Master World Builders: Rod Serling

Posted 30 May 2010 in Master World Builders, Posts

Rod Serling had quite an influence on me as a young fan of science-fiction.  I was eleven when I first discovered his show The Twilight Zone and became borderline obsessed with it.  I scoured the TV listings looking for Twilight Zone reruns and even started clipping out the plot synopses so I would know which episodes I had already seen.  I wanted to be Rod Serling; a mysterious, eloquent man in a black suit; an omniscient, foreboding guide to a dimension of imagination.

As an eleven year-old, the last thing I thought about when watching TV shows was who wrote and produced them, so it wasn’t until adulthood that I understood just how amazing Serling was.  He wrote seventy of the first one hundred Twilight Zone episodes himself – an absurdly prolific feat – and still managed to deliver poetic dialogue and darkly innovative themes.  He had final say on all aspects of production, and his unwillingness to compromise on quality drove him to work 12-14 hours a day, seven days a week.

More amazing still, in retrospect, is the incredible gamble Serling was taking by doing a science-fiction series at all.  In 1959, when Twilight Zone began, he had already won three Emmys for writing critically acclaimed ninety-minute dramas, like “Patterns” and “Requiem for a Heavyweight”.  He was respected as a television artiste, and science-fiction at the time was considered a trashy, pedestrian genre.  Most of the world thought he was selling out.

In the end, Serling was vindicated for following his creative instincts.  Twilight Zone was a commercial and critical success that ran for five years, garnering him two additional Emmy wins for Outstanding Writing Achievement in Drama.  Though executive producer Buck Houghton deserves much of the credit for the timeless look and feel of The Twilight Zone, it was Serling’s creative vision that ultimately brought the show to life.  His story settings were gritty and recognizable to us but were instilled with a powerful surreality.  Viewers got the eerie feeling that at any time, by simply looking into a mirror, boarding a train, or answering a telephone, they could be transported to a place “beyond that which is known to man.” With his thoughtfulness and respect for the genre, Serling elevated science-fiction on television to a full-fledged art form.
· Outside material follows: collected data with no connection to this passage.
{"compound": "ordered GaSe0.5S0.5", "space_group": "P-6m2", "system": "P-6m2 order with 0% unlike pairs", "method": "PBE+D4", "remark": "doubtful: it includes the strain energy of another functional's geometry", "configurational energy relative to the ordered P-6m2 structure containing 33% unlike pairs [meV/atom]": -0.481}
{"compound": "AlIn2Sb3", "space_group": "I-4m2", "method": "GGA-PBE", "incompressibility [GPa]": 39}
{"compound": "Bi3SbTe6", "system": "sheet", "method": "DFT-LDA", "electron affinity (EA) [eV]": 4.8}
{"compound": "Co2Mn2ZrCa", "space_group": "Imm2", "method": "GGA-PBEsol", "density of electronic states g(E) within roughly 0.2 eV on either side of the Fermi level [states/eV per atom]": 1.034, "degree of spin polarisation around EF [%]": -14.30, "largest local magnetic moment (spin contribution) [Bohr magnetons]": 2.048}
{"compound": "In2SbBr", "system": "free-standing 2D crystal, on the lattice of In2SbCl", "method": "vdW-DF-C09", "electron effective mass [m_e]": 0.35}
{"compound": "Ni2Na2Ge2O7", "space_group": "Ama2", "method": "r²SCAN", "largest local magnetic moment (spin contribution) [Bohr magnetons]": 1.690}
{"compound": "Al4Ni3Pt", "space_group": "P4/mmm", "system": "+3.6% shear strain between [001] and [110]", "method": "LDA (VWN)", "density of electronic states g(E) within roughly 0.2 eV on either side of the Fermi level [states/eV per atom]": 0.404}
{"compound": "Mg3Zn2O5", "space_group": "R-3m", "method": "SevenNet-l3i5 (machine-learned potential)", "c44 [GPa]": 65.89}
{"compound": "NiPdGeSi", "space_group": "Pmn21", "system": "+1% biaxial strain in the (100) plane", "method": "r²SCAN", "density of electronic states g(E) within roughly 0.2 eV on either side of the Fermi level [states/eV per atom]": 0.299, "E(ε) − E(0) [meV/atom]": 0.897, "average in-plane stress (σxx + σyy)/2 (tensile > 0) [GPa]": 1.128}
{"compound": "lautite (CuAsS)", "system": "-0.5% biaxial strain in the (010) plane", "expt.": "CuAsS (Pnma): a = 11.347, b = 3.753, c = 5.453 Å (298 K, diffraction, on the paper's own axes); unstrained CuAsS (lautite, Pna21): density 4.9 g/cm³", "method": "r²SCAN", "a [angstrom]": 11.28, "b-axis lattice constant [angstrom]": 3.786, "c-axis length [angstrom]": 5.382, "calculated density [g/cm^3]": 4.928, "mean nearest-neighbour (NN) spacing [angstrom]": 2.265, "minimum distance from S to its nearest neighbors [angstrom]": 2.262}
{"compound": "rock-salt germanium monosulfide", "space_group": "Fm-3m", "expt.": "GeS (alpha-SnS type, Pnma): bulk modulus 40.7 GPa", "method": "GGA-PBEsol", "incompressibility [GPa]": 72}
{"compound": "TiHf2Se6", "space_group": "R-3", "system": "-1.2% uniaxial strain along [11-20]", "method": "PBE+D3(BJ)", "E(ε) − E(0) [meV/atom]": 1.192, "longitudinal stress in uniaxial tension (+) or compression (−) [GPa]": -1.259}
{"compound": "ordered Mg0.25Zn0.75O", "space_group": "P3m1", "method": "PET-OMat-S (machine-learned potential)", "remark": "without LO-TO splitting", "highest phonon wavenumber at q = 0 (without LO–TO splitting) [cm^-1]": 574}
{"compound": "ordered AlP0.5As0.5", "space_group": "R3m", "system": "-1% biaxial strain in the (0001) plane", "method": "HSE06@PBE", "computed direct band gap [eV]": 2.964}
{"compound": "alpha-sodium disulfide", "system": "-2% biaxial strain in the (0001) plane", "method": "GLLB-SC", "harmonic mean of the directional hole effective masses [m_e]": 1.195}
{"compound": "GaIn2As3", "space_group": "Imm2", "system": "+2% biaxial strain in the (001) plane, other dimensions held", "method": "GGA-PBE", "mean nearest-neighbour (NN) spacing [angstrom]": 2.592, "minimum distance from As to its nearest neighbors [angstrom]": 2.532, "longest As–X distance (X = first-shell neighbor) [angstrom]": 2.709}
{"compound": "HfSiS", "space_group": "P4/nmm", "system": "+2% biaxial strain in the (001) plane", "method": "GGA-PBEsol", "remark": "without LO-TO splitting", "highest phonon wavenumber at q = 0 (without LO–TO splitting) [cm^-1]": 337}
{"compound": "BiZn2Ni2As", "space_group": "P4mm", "method": "SevenNet-l3i5 (machine-learned potential)", "remark": "doubtful: it relaxed to a cell whose proportions differ from the given one's by over 8%", "polycrystalline shear modulus in the Voigt-Reuss-Hill approximation [GPa]": 21.27, "E_Hill [GPa]": 59.78, "c11 [GPa]": 132.8, "c12 [GPa]": 119.8, "c13 [GPa]": 79.38, "c33 [GPa]": 133.5}
{"compound": "niobium", "expt.": "C44 28 GPa (bcc, single crystal, ultrasonic), Poisson's ratio 0.38, longitudinal speed of sound 5068 m/s (293 K), transverse speed of sound 2090 m/s, Debye temperature 275 K (bcc, 298 K)", "method": "r²SCAN", "c44 [GPa]": 16.63, "polycrystalline Poisson's ratio ν (Hill average)": 0.424, "longitudinal sound velocity vl (polycrystalline) [km/s]": 5.015, "polycrystalline shear wave velocity [km/s]": 1.820, "Debye temperature derived from elastic moduli [K]": 235.1}
{"compound": "HfMoCN", "space_group": "P4/mmm", "method": "SevenNet-l3i5 (machine-learned potential)", "polycrystalline shear modulus in the Voigt-Reuss-Hill approximation [GPa]": 106.9, "E_Hill [GPa]": 284.6, "c11 [GPa]": 414.0, "c12 [GPa]": 270.2, "c13 [GPa]": 141.9, "c33 [GPa]": 582.6}
{"compound": "beta-FeB", "space_group": "Pnma", "system": "-2.4% biaxial strain in the (100) plane", "method": "MACE-MPA-0 (machine-learned potential)", "E(ε) − E(0) [meV/atom]": 15.13, "average in-plane stress (σxx + σyy)/2 (tensile > 0) [GPa]": -13.42}
{"compound": "Nb2Ta2HfC5", "space_group": "R-3m", "system": "-4.5% biaxial strain in the (0001) plane", "method": "GGA-PBE", "density of electronic states g(E) within roughly 0.2 eV on either side of the Fermi level [states/eV per atom]": 0.309, "E(ε) − E(0) [meV/atom]": 93.72, "average in-plane stress (σxx + σyy)/2 (tensile > 0) [GPa]": -30.31}
{"compound": "RhRu2", "space_group": "C2/c", "system": "+1.2% uniaxial strain along [001]", "method": "r²SCAN", "a [angstrom]": 8.132, "b-axis lattice constant [angstrom]": 4.680, "c-axis length [angstrom]": 5.137, "calculated density [g/cm^3]": 12.36, "mean nearest-neighbour (NN) spacing [angstrom]": 2.641, "minimum distance from Ru to its nearest neighbors [angstrom]": 2.641}
{"compound": "ordered Ge0.1Si0.9", "space_group": "R3m", "method": "PET-OMat-S (machine-learned potential)", "softest optical mode frequency at q = 0 (negative if unstable) [cm^-1]": 71.27}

Rod Serling was a man’s man; masculine and charismatic, but self-effacing, and with an insecure streak that always pushed him to do better and better work.  He had the moral foundation of a small town boy and the unflinching realism of a soldier who won a Bronze Star fighting in the Pacific.  He was a fearless opponent of censorship, an engaging college teacher, and a builder of compelling worlds that would stir imaginations for generations to come.